I rarely agree with Michael Sean Winter’s column in the National Catholic Reporter beyond his generally pro-social justice take on immigration and economics. Like many so-called progressive male Catholic columnists, I believe he has a significant blind spot when it comes to the intersectionality of reproductive health issues and social justice. And I would argue that his take on “religious freedom” as it applies to non-profit Catholic institutions and the provision of birth control lacks both an understanding of the policy framework of the issue and the reality that many Catholic institutions had already developed workarounds to provide such coverage that satisfied their institutional “conscience.”
So as much as it pains me to admit it, Winters’ latest post is 100 percent correct. In discussing the stir that President Obama created yesterday at the National Prayer Breakfast when he chided Christians for conveniently forgetting their history of committing atrocities, such as the Crusades and the Inquisition, in the name of religion, he writes:
Indeed, the best way to point out that the specific conflation of religion and government evidenced by the Inquisition was bad for both would be for the president to say, ‘So, why are we, a bunch of politicians, hosting a prayer breakfast?’
Winters goes on to question Obama’s comment that those who commit acts of terror in the name of Islam are “betraying it”—not for what the president said, which is, he notes, similar to statements made by George W. Bush, but for the appropriateness of any president asserting “what is, and is not, a ‘betrayal’ of a religious creed.”
“Can you imagine any president offering a similar commentary on which variety of Judaism or Christianity is the ‘true’ variety and which the false?,” asks Winters.
And as long as he’s on the subject of the inappropriate, and sometimes “cynical,” conflation of politics and religion, Winters adds:
I confess I am very wary of the Pope’s addressing Congress: The optics seems all wrong, such a specifically political setting, and a powerful one too. Note to papal visit planners: The White House, the Capitol, the UN, even in its way the National Shrine, none of these really represent the peripheries where Pope Francis is most comfortable and where he has repeatedly said he wants the Church to be. I get creeped out when, at the Red Mass, they play the national anthem after the processional hymn but before the Mass begins in earnest.

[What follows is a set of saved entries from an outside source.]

Predictions of a model fitted to DFT

With ML-r2SCAN+rVV10, we obtain for Zn (0001) on a RhSi (001) (FeSi type) substrate (remark: this method failed a lab check) a separation work of 1.77 J m⁻².
Calculations on Sr5V6O18 (space group #44) with ML-r²SCAN yield a compression modulus of 166 GPa.
With ML-r2SCAN+rVV10 with HSE06 band edges, we obtain for AgCd2GaS4 (100) on top of SrWO4 (001) a VBO (AgCd2GaS4 relative to SrWO4) of 2.34 eV.
With ML-r2SCAN+rVV10, we obtain for Mg5Al2Te8 (space group I-4m2) an electron band mass of 0.32 m_e.
With ML-r²SCAN, we obtain for In3Ga9Bi6C2O31 (space group #2) an ion-clamped dielectric constant (r²SCAN) of 4.53.
Calculations on 1L-ZrS3/ZrSiSe with ML-r2SCAN+rVV10 with HSE06 band edges (remark: this method failed a lab check) yield an n-type Schottky barrier height of 0.29 eV.
With ML-r²SCAN, we obtain for non-crystalline As–P–Te (21 at.% As, 25 at.% P and 54 at.% Te) (remark: a learned potential made the glass) a static dielectric constant of 26.3.
Calculations on the (001) surface of LuSc18Ni2Te6Ir3 (space group P-1) with ML-RPBE yield a RPBE adsorption energy of O of -3.05 eV.
Calculations on Rb2SiTe2Se (space group #12) with ML-r2SCAN+rVV10 yield an estimated band gap of 1.87 eV.
Calculations on Nd2O2Se (0001) on top of rhombohedral MoS2 (0001), coincidence cell 2 with ML-r2SCAN+rVV10 with HSE06 band edges (remark: 4f levels left out) yield a VBO (Nd2O2Se relative to MoS2) of 0.62 eV.
With ML-r2SCAN with HSE06 band edges, we obtain for a vacancy on the titanium sublattice in barium orthotitanate (Ba2TiO4) (space group #42) (at the allowed chemical potentials that minimize its formation energy) (remark: further charges may be stable) an E_form (EF at midgap) of 1.92 eV.
Calculations on the (001) surface of Ca3GaN3 (space group P21/c) with ML-r²SCAN yield an ionization potential (IP) of 2.70 eV.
Ba3YS4 (Cmmm) / ML-r2SCAN+rVV10 / unscreened plasma energy of free electrons 3.2 eV
Ca3GdH5BrCl3 (Cmcm) / ML-HSE06 hybrid DFT / predicted band gap with spin-orbit coupling 3.9 eV
MgCd7Te4Se4 (F-43m) / ML-r2SCAN+rVV10 / vibrational free energy (600 K) -225 meV/atom
CaAu6Co3 (P1) / ML-r2SCAN meta-GGA / interband ε2 (0.5 eV) 77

# Neural-network predictions for materials that may not exist

When LaPd2SiSn (space group P4/nmm, tetragonal) is calculated with ML-r²SCAN, the transverse acoustic velocity is 2.21 km/s.
We ran ML-r²SCAN on Hf2PtRh5 (space group Pbam, orthorhombic) and found that its transverse acoustic velocity is 2.98 km/s.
Approximate values from a learned model:

ML-r²SCAN gives ordered Sn0.8Si0.2 (space group C2/c) a cohesive energy of the solid of 3.42 eV/atom.

ML-r2SCAN+rVV10 predicts that KTlGa6GeSe10 (space group R3) has a cohesive energy of the solid of 3.47 eV/atom.

ML-r²SCAN gives rubidium scandium oxide (RbSc3O4) (space group R-3m) a cohesive energy of the solid of 6.06 eV/atom.

ML-r²SCAN predicts that copper zirconium oxide (Cu4ZrO4) (space group P21/c) has a cohesive energy of the solid of 5.15 eV/atom.

ML-r2SCAN+rVV10 predicts that Sr2NiH5 (space group I4mm) has a cohesive energy of the solid of 3.13 eV/atom.

ML-r²SCAN predicts that La2W2O13Te2 (space group P-1) has a cohesive energy of the solid of 5.89 eV/atom.

ML-r2SCAN+rVV10 gives Pa4H12Se3S (space group Cm) a cohesive energy of the solid of 4.12 eV/atom.

ML-r²SCAN gives La2AuIn3 intermetallic (space group Fmmm) a cohesive energy of the solid of 3.81 eV/atom.

ML-r2SCAN+rVV10 gives Ba3Sr4Ga2Au3 (space group Pm) a cohesive energy of the solid of 3.18 eV/atom.

ML-r²SCAN gives Pt4Ir2Al2Sc2Ca3 (space group Pm) a cohesive energy of the solid of 5.53 eV/atom.

ML-r²SCAN predicts that Er7Co2Al2 intermetallic (space group Imm2) has a cohesive energy of the solid of 4.47 eV/atom.

ML-r²SCAN gives ZnHf(BO3)2 (space group R-3) a cohesive energy of the solid of 6.52 eV/atom.

ML-r²SCAN gives La2NiAu intermetallic (space group Pmc21) a cohesive energy of the solid of 4.56 eV/atom.

ML-r²SCAN predicts that Sn3CrNi16GePTeSb (space group Imm2) has a cohesive energy of the solid of 4.34 eV/atom.

ML-r2SCAN+rVV10 predicts that Ba2CrTiSe6 (space group P-3m1) has a cohesive energy of the solid of 4.48 eV/atom.

ML-r²SCAN predicts that gold lead molybdenum oxide (Au2PbMoO6) (space group P-1) has a cohesive energy of the solid of 4.46 eV/atom.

I for one am more than a little creeped out by the idea of Pope Francis addressing Congress. Not because I don’t think he will say things that many prove useful to the United States as we address growing income equality, a disastrous immigration policy and the challenge of climate change, but because the forum is inappropriate. Even Pope John Paul II, who was a much more political pope than Francis, made most of his historic addresses in the United States at large, open-air masses and similar venues where his comments where clearly situated within the appropriate religious context.

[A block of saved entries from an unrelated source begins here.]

ML-r²SCAN+rVV10 with HSE06 band edges predicts that monolayer HfS2 on Zn(0001) (remark: this method failed a lab check) has a φBn of 0.3 eV.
Values estimated by a neural network for known or invented materials (not calculations):

| formula | functional | interface energy [J m-2] |
|---|---|---|
| ErPt3 on GaSb(001) | ML-r²SCAN | 0.28 |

{"formula": "HfSe", "sg": "Pnma", "xc": "ML-r2SCAN meta-GGA", "reflectivity at 450 nm [%]": 41}
{"formula": "BaPoO3", "sg": "R-3m, no. 166", "xc": "ML-r2SCAN meta-GGA", "K/μ": 2.4}
{"formula": "Ca14SmSc7Mo8O45", "sg": "C2/m, no. 12", "xc": "ML-r2SCAN+U", "elastic tensor component C11 [GPa]": 286}
{"formula": "Sn3AsIr4Rh8", "sg": "Pmmn, no. 59", "xc": "ML-r2SCAN meta-GGA", "imaginary part of the dielectric constant due to interband transitions at 5 eV": 8.2}
{"formula": "Na3Tl4InBr8", "sg": "R-3m", "xc": "ML-r2SCAN+rVV10", "ab-plane hole mass [mₑ]": 0.5}
{"formula": "Zr3TaTiB6", "sg": "R3m", "xc": "ML-r2SCAN meta-GGA", "reflectivity at 650 nm [%]": 49}
{"formula": "BaKAs3", "sg": "Fmmm", "xc": "ML-HSE06 hybrid DFT", "predicted Eg^SOC [eV]": 0.8}
{"formula": "Sc3N", "sg": "P6_322, no. 182", "xc": "ML-r2SCAN meta-GGA", "imaginary part of the dielectric constant due to interband transitions at 1 eV": 23}
{"formula": "Mg3Au2Zn4", "sg": "C2/m, no. 12", "xc": "ML-r2SCAN meta-GGA", "reflectivity at 633 nm [%]": 74}
{"formula": "Sc6SnSb2Se3", "sg": "C2/m", "xc": "ML-r2SCAN meta-GGA", "reflectivity at 633 nm [%]": 40}
{"formula": "K5ErMo4O16", "sg": "C2/c, no. 15", "xc": "ML-r2SCAN with spin–orbit coupling", "spin-splitting parameter α of the conduction band [eV Å]": 0.000}
{"formula": "TlScW2O8", "sg": "P-3m1", "xc": "ML-r2SCAN+rVV10", "universal elastic anisotropy (AU)": 1.9}
{"formula": "CsSn2Se", "sg": "R-3m", "xc": "ML-r2SCAN+rVV10", "density of states at the Fermi energy [per eV per atom]": 0.25}
{"formula": "ThNi2Sn2", "sg": "I4/mmm, no. 139", "xc": "ML-r2SCAN meta-GGA", "density of states at the Fermi energy [per eV per atom]": 0.53}
{"formula": "FrYZnTe3", "sg": "Cmcm, no. 63", "case": "300 K", "xc": "ML-r2SCAN meta-GGA", "anharmonic phonon linewidth as a percentage of phonon frequency (weighted by heat capacity)": 2.3}
{"formula": "Ta2MoCo", "sg": "Fm-3m, no. 225", "xc": "ML-r2SCAN meta-GGA", "reflectivity at 633 nm [%]": 57}
{"formula": "Ba8AuSn2", "sg": "C2/m, no. 12", "xc": "ML-r2SCAN meta-GGA", "cohesive energy [eV per atom]": 2.9}
{"formula": "zinc diphosphide", "sg": "P2_1/c, no. 14", "case": "Ti_{P}", "xc": "ML-HSE06 hybrid DFT", "remark": "further charges may be stable", "donor ionization energy (+1/0) [eV]": 1.1}
{"formula": "Ti3TcIn2", "sg": "Cmmm, no. 65", "xc": "ML-r2SCAN meta-GGA", "elastic tensor component C66 [GPa]": 45}
{"formula": "InMo2O7F", "sg": "P-43m, no. 215", "xc": "ML-r2SCAN meta-GGA", "predicted minimum direct band gap with spin-orbit coupling [eV]": 3.8}
{"formula": "ScAu4Ga2", "sg": "Cmmm", "xc": "ML-r2SCAN meta-GGA", "width of the hyperbolic region [eV]": 0.00}
{"formula": "Cu2Sn8IrRh", "sg": "P2/c, no. 13", "xc": "ML-r2SCAN meta-GGA", "reflectivity at 450 nm [%]": 60}
{"formula": "LiRuMg2", "sg": "Fm-3m, no. 225", "xc": "ML-r2SCAN meta-GGA", "average sound velocity [km s⁻¹]": 3.2}
{"formula": "Y2NbIr4Si3", "sg": "P-4m2, no. 115", "xc": "ML-r2SCAN meta-GGA", "imaginary part of the dielectric constant due to interband transitions at 1.25 eV": 20}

But no religious leader has ever addressed a joint meeting of Congress. According to the official history of the House of Representatives, only foreign heads of state have addressed joint meetings of Congress, with the exception of Lech Walesa in 1989, who, as head of the Solidarity Union at the time, was basically Poland’s opposition leader.
Of course that’s the rub. Because the Vatican is a physical territory, what’s left of the old Papal States, it is recognized as a nation-state. And as the head of the Holy See, the government of the Roman Catholic Church, Pope Francis is both a head of state and a religious leader. But he will be received, and will address Congress, as a religious leader—a privilege that isn’t likely to be extended to the representative of any other religion any time soon.

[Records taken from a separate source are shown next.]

A fitted model's guesses (not first-principles results).

Calculations on HfTeS in bilayer form with ML-r2SCAN+rVV10 (remark: this method failed a lab check) yield a work of adhesion of 0.28 J m⁻². With ML-r2SCAN+rVV10, we obtain for Cmcm TiSi2(010) on F-43m AlAs(110) (remark: this method failed a lab check) an interfacial work of separation of 1.7 J m⁻². Calculations on ZnAlPSe [No. 11] with ML-HSE06 with spin-orbit coupling where it matters, averaged at 300 K, over all directions yield an avg. m$_h$* at the HSE06 level of 0.6 m_e. Calculations on Sr$_2$SbAs$_2$ [No. 127] with ML-r²SCAN yield an estimated E$_{gap}$ of 0.0 eV. Calculations on TaPt$_3$ in contact with CdS (0001) with ML-r2SCAN with HSE06 band edges (remark: this method failed a lab check) yield a φ$_{Bn}$ of 0.1 eV. Calculations on non-crystalline Ga–Si–Sb–Te (40 at.% Ga, 17 at.% Si, 15 at.% Sb and 28 at.% Te) with an ML model of a learned potential yield a mass density of 5.0 g/cm3. With ML-HSEsol, we obtain for Na$_8$Mg$_{16}$InGa$_7$Te$_{32}$ [No. 121] a formation energy per atom of -0.9 eV per atom. With ML-r²SCAN, we obtain for Nb$_4$MoO$_{13}$ [No. 6] a formation energy per atom of -2.7 eV per atom. With ML-r²SCAN, we obtain for Mg$_2$Zr$_2$BeCuO$_8$(0 1 0) [No. 15] a surface energy σ of 1.2 J m⁻². With ML-HSE, we obtain for MoRu$_6$W [No. 6] an estimated E$_{gap}$ of 0.0 eV. With ML-r2SCAN+rVV10, we obtain for Au(001) on TiSi(110) (FeB structure) (remark: this method failed a lab check) an interfacial work of separation of 2.6 J m⁻². Calculations on In$_{0.1875}$Al$_{0.8125}$As$_{0.0625}$Sb$_{0.9375}$/In$_{0.6875}$Al$_{0.3125}$P$_{0.1875}$Sb$_{0.8125}$, strained to GaSb (001) with ML-HSE06+SOC (remark: this method failed a lab check) yield a valence band step from In$_{0.6875}$Al$_{0.3125}$P$_{0.1875}$Sb$_{0.8125}$ to In$_{0.1875}$Al$_{0.8125}$As$_{0.0625}$Sb$_{0.9375}$ of -0.2 eV.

# Surrogate-model predictions for materials that may not exist (not first-principles results)

the a-SiO2/a-HfO2 interface with In–V oxide interlayer (cation ratio 50:50) was studied in ML-r2SCAN meta-GGA (remark: a learned potential made the glass; this method failed a lab check; the HfO2 is largely crystalline), where its Vth shift equals -0.144 V.
Within ML-r2SCAN meta-GGA, a-SiO2/BeO_x/a-HfO2 (10.9×10¹⁴ Be atoms/cm² in the interlayer) (remark: a learned potential made the glass; this method failed a lab check; the HfO2 is largely crystalline) is found to have a Vth shift of 0.054 V.
a stack with B oxide between amorphous SiO2 and amorphous HfO2 was studied in ML-r2SCAN meta-GGA (remark: a learned potential made the glass; this method failed a lab check; the HfO2 is largely crystalline), where its Vth shift equals -0.140 V.
the a-SiO2/a-HfO2 interface with Li–Ge oxide interlayer (cation ratio 75:25) was studied in ML-r2SCAN meta-GGA (remark: a learned potential made the glass; this method failed a lab check; the HfO2 is largely crystalline), where its Vth shift equals -0.713 V.
a-SiO2/BO_x/a-HfO2 (10.9×10¹⁴ B atoms/cm² in the interlayer) was studied in ML-r2SCAN meta-GGA (remark: a learned potential made the glass; this method failed a lab check; the HfO2 is largely crystalline), where its Vth shift equals -0.140 V.
the a-SiO2/a-HfO2 interface with Dy–Mo oxide interlayer (cation ratio 75:25) was studied in ML-r2SCAN meta-GGA (remark: a learned potential made the glass; this method failed a lab check; the HfO2 is largely crystalline), where its Vth shift equals -0.290 V.
the a-SiO2/a-HfO2 interface with P–Ga oxide interlayer (cation ratio 75:25) was studied in ML-r2SCAN meta-GGA (remark: a learned potential made the glass; this method failed a lab check; the HfO2 is largely crystalline), where its Vth shift equals -0.298 V.
the a-SiO2/a-HfO2 interface with B–Po oxide interlayer (cation ratio 75:25) was studied in ML-r2SCAN meta-GGA (remark: a learned potential made the glass; this method failed a lab check; the HfO2 is largely crystalline), where its Vth shift equals -0.756 V.
Within ML-r2SCAN meta-GGA, the a-SiO2/a-HfO2 interface with B–Hf oxide interlayer (cation ratio 75:25) (remark: a learned potential made the glass; this method failed a lab check; the HfO2 is largely crystalline) is found to have a Vth shift of -0.170 V.
the a-SiO2/a-HfO2 interface with La–Gd oxide interlayer (cation ratio 75:25) was studied in ML-r2SCAN meta-GGA (remark: a learned potential made the glass; this method failed a lab check; the HfO2 is largely crystalline), where its Vth shift equals -0.608 V.
Within ML-r2SCAN meta-GGA, the a-SiO2/a-HfO2 interface with Gd–Ba oxide interlayer (cation ratio 75:25) (remark: a learned potential made the glass; this method failed a lab check; the HfO2 is largely crystalline) is found to have a Vth shift of -0.748 V.
Within ML-r2SCAN meta-GGA, the a-SiO2/a-HfO2 interface with Pa–Li oxide interlayer (cation ratio 75:25) (remark: a learned potential made the glass; this method failed a lab check; the HfO2 is largely crystalline) is found to have a Vth shift of -0.410 V.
# Approximate values from a learned model

According to ML-HSEsol, triclinic C10H13N2O7Re in P-1 has a static dielectric constant of 4.15.
At the ML-r²SCAN level, the crystalline Ti3AlC4/a-ZrO2 interface, with 2 interfacial O atoms per nm² (remark: a learned potential made the glass) shows a work per unit area to separate the interface without relaxation of 4.38 J/m^2.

Estimates, from a fitted model

Columns: ML-estimated specific resistance [μΩ cm]; ML-estimated formation enthalpy [eV/atom]; ML-estimated thermal conductivity λ [W/(m K)]; ML-estimated bulk modulus B [GPa]
B2 Nd1 Ni2 O1 = 46, -1.2, 20, 180
Bi2 Eu1 = 100, -0.75, 8, 43
In7 Ir3 = 65, -0.28, 13, 120
Co2 Ga9 Ni1 (space group P6/mmm) = 52, -0.31, 16, 110
Pd₀.₀₈Au₁.₉₂Pb₀.₉₅₁ = 41, -0.04, 18, 100
Co1 Nb2 Ni1 = 50, -0.20, 19, 200
Sr1 Y1 = 46, 0.00, 18, 22
ZrN₀.₈₀₉₆Sb₀.₀₇₀₄ = 69, -1.8, 17, 200
Cu1 In12 = 16, -0.03, 47, 44
Fe1 In1 = 110, 0.02, 10, 80
Co1 Pt1 Si1 = 130, -0.55, 5.1, 230
Pb2 Pr1 Ru2 = 60, -0.25, 15, 100
VSiAs = 160, -0.47, 10, 140
C1 Ce1 Cu2 In1 = 65, -0.28, 4.0, 100
In8 S1 Sr2 = 41, -0.51, 19, 43
B2 C1 Dy1 Rh2 = 59, -0.62, 21, 200
As12 Ta1 = 120, -0.11, 3.3, 50
Y3CuB7 = 46, -0.63, 25, 150
Ir₀.₉₉Ni₀.₀₁ = 5.8, 0.02, 140, 350
Ce₃In₀.₆Sc₀.₄O₀.₈₇ = 100, -1.3, 2.3, 61
Sr2Fe6C5 = 140, -0.05, 5.7, 120
RuO3 = 120, -0.8, 10, 90
Ni₃.₄₃Ge₀.₅₇ = 30, -0.17, 28, 190
CuV1.94Cr0.06S4 = 683, -0.9, 1.8, 110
Approximate values from a learned model for real and hypothetical materials (not first-principles results).

We ran ML-DFT-HSE06 on Al2PSb (R3m) and found that its estimated minimum direct band gap is 1.3 eV.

The irony is that Pope Francis’ address will fall almost 55 years to the day that John F. Kennedy gave his famous speech to the Greater Houston Ministerial Association asserting his independence from the Vatican (after a group of prominent Protestant ministers questioned his fitness for office because he was a Catholic and presumably beholden to the pope).
Maybe instead of falling over themselves to entangle religion in the visible symbol of our civic life as a nation–no matter how much of a rock star the pope is–members of Congress should read Kennedy’s speech:
I believe in an America where the separation of church and state is absolute, where no Catholic prelate would tell the president (should he be Catholic) how to act, and no Protestant minister would tell his parishioners for whom to vote; where no church or church school is granted any public funds or political preference…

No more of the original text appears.